Execution Latency in a Polymarket Trading Bot: Four Layers
A breakdown of the execution layer behind a Polymarket bot with 11,717 trades: signal timing, EIP-712 signing, CLOB submission, and why the T-90 cutoff exists.
Unlike centralized exchanges where microsecond edges justify colocation and kernel-bypass networking, execution on Polymarket, an on-chain prediction market, follows different rules. A developer breaks down the execution pipeline of a bot that has placed 11,717 trades into four layers: signal generation, EIP-712 order signing, CLOB API submission, and on-chain confirmation. The first three stages are within the developer's control and can be compressed to a few hundred milliseconds, but Polygon's block-time-driven confirmation, typically 1-3 seconds, is treated as a fixed, uncontrollable cost.
This reality explains the bot's hard cutoff 90 seconds before market resolution. The T-90 rule isn't about signal quality; it's a reliability buffer ensuring that even under worst-case latency across all four layers, orders still land before the resolution window closes. The bot also relies almost exclusively on limit orders rather than market orders to avoid crossing wide spreads on thin binary markets, cancelling unfilled orders after 30 seconds instead of chasing them.
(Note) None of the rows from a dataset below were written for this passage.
# Approximate values from a learned model for possibly hypothetical materials (not simulated directly)

Calculations on ZrSiO₄(110) on top of Ga₂Se₃(010) with ML-r2SCAN+rVV10 with HSE06 band edges yield a valence band offset ΔEv (positive if lower in the substrate) of -3.77 eV.

Calculations on ScN(100) on top of TaON(100), fit 2 with ML-r2SCAN+rVV10 with HSE06 band edges yield a valence band offset ΔEv (positive if lower in the substrate) of 2.52 eV.

With ML-r2SCAN+rVV10 with HSE06 band edges, we obtain for ZrGeTe₄(010) on top of BP(100) a valence band offset ΔEv (positive if lower in the substrate) of 0.61 eV.

Calculations on C2/m Al2O3(100) on P63/mmc MoTe2(0001) with ML-r2SCAN+rVV10 with HSE06 band edges yield a valence band offset ΔEv (positive if lower in the substrate) of -2.79 eV.

Calculations on LiOH(001) on top of BaSnO₃(100) with ML-r2SCAN+rVV10 with HSE06 band edges yield a valence band offset ΔEv (positive if lower in the substrate) of -1.33 eV.

With ML-r2SCAN+rVV10 with HSE06 band edges, we obtain for P-3m1 Ge2As2Te5(0001) on P63/mmc BN(0001) a valence band offset ΔEv (positive if lower in the substrate) of 2.10 eV.

With ML-r2SCAN+rVV10 with HSE06 band edges, we obtain for PtO₂(110) on top of CsCl(110) a valence band offset ΔEv (positive if lower in the substrate) of 1.09 eV.

Calculations on La₂Zr₂O₇(110) on top of LaScO₃(001) with ML-r2SCAN+rVV10 with HSE06 band edges yield a valence band offset ΔEv (positive if lower in the substrate) of -0.08 eV.

Calculations on BP(110) on top of K₃OI(100) with ML-r2SCAN+rVV10 with HSE06 band edges yield a valence band offset ΔEv (positive if lower in the substrate) of -0.25 eV.

Calculations on SrF₂(111) on top of YAlO₃(110) with ML-r2SCAN+rVV10 with HSE06 band edges yield a valence band offset ΔEv (positive if lower in the substrate) of -2.50 eV.

With ML-r2SCAN+rVV10 with HSE06 band edges, we obtain for Cs₂ZrCl₆(111) on top of SiC₂N₄(110) a valence band offset ΔEv (positive if lower in the substrate) of -0.33 eV.

Calculations on Bi₄Te₃(101̄4) on top of YCuO₂(112̄0) with ML-r2SCAN+rVV10 with HSE06 band edges yield a valence band offset ΔEv (positive if lower in the substrate) of 1.53 eV.

With ML-r2SCAN+rVV10 with HSE06 band edges, we obtain for Rb₂P₃(001) on top of Mg₂Sn(110) a valence band offset ΔEv (positive if lower in the substrate) of -0.03 eV.

Calculations on monoclinic HfZrO₄(001) [ferroelectric hafnia (100)] on top of Cs₂O(101̄4) with ML-r2SCAN+rVV10 with HSE06 band edges yield a valence band offset ΔEv (positive if lower in the substrate) of -2.70 eV.

With ML-r2SCAN+rVV10 with HSE06 band edges, we obtain for MoSe₂(0001) on top of La₂Hf₂O₇(110) a valence band offset ΔEv (positive if lower in the substrate) of 1.31 eV.

With ML-r2SCAN+rVV10 with HSE06 band edges, we obtain for P2/c ScNbO4(11-1) on Pbam PbZrO3(001) a valence band offset ΔEv (positive if lower in the substrate) of -1.15 eV.

Calculations on Fd-3m ZnGa2O4(100) on Imma MgB7(010) with ML-r2SCAN+rVV10 with HSE06 band edges yield a valence band offset ΔEv (positive if lower in the substrate) of -3.34 eV.

With ML-r2SCAN+rVV10 with HSE06 band edges, we obtain for SiSe₂(010) on top of tetragonal PbTiO₃(100) a valence band offset ΔEv (positive if lower in the substrate) of -0.76 eV.

With ML-r2SCAN+rVV10 with HSE06 band edges, we obtain for cubic GaN(110) on top of InAs(110), fit 2 a valence band offset ΔEv (positive if lower in the substrate) of -1.43 eV.

With ML-r2SCAN+rVV10 with HSE06 band edges, we obtain for BaCO₃(101) on top of MgO(100) a valence band offset ΔEv (positive if lower in the substrate) of -0.87 eV.

Calculations on ScNiSb(110) on top of Ge(111) with ML-r2SCAN+rVV10 with HSE06 band edges yield a valence band offset ΔEv (positive if lower in the substrate) of -0.01 eV.

With ML-r2SCAN+rVV10 with HSE06 band edges, we obtain for AgInTe₂(001) on top of CsHgF₃(100) a valence band offset ΔEv (positive if lower in the substrate) of 1.62 eV.

With ML-r2SCAN+rVV10 with HSE06 band edges, we obtain for Cu₂GeSe₃(010) on top of InGaAs₂(100) [zincblende (110)] a valence band offset ΔEv (positive if lower in the substrate) of 0.15 eV.

With ML-r2SCAN+rVV10 with HSE06 band edges, we obtain for Ge₃N₄(101̄0) on top of cubic ZnS(110) a valence band offset ΔEv (positive if lower in the substrate) of -0.18 eV.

Small optimizations, keep-alive connections, pre-built order templates, and careful regional server selection, shave off tens of milliseconds each, but the developer stresses that architectural decisions matter more than micro-tuning. Average signal-to-confirmation time runs around 280ms on good days and 600ms during congestion, while only about 4% of orders fail to fill within 30 seconds, a rate the developer accepts since chasing those trades with market orders would cost more in slippage than the missed opportunities are worth.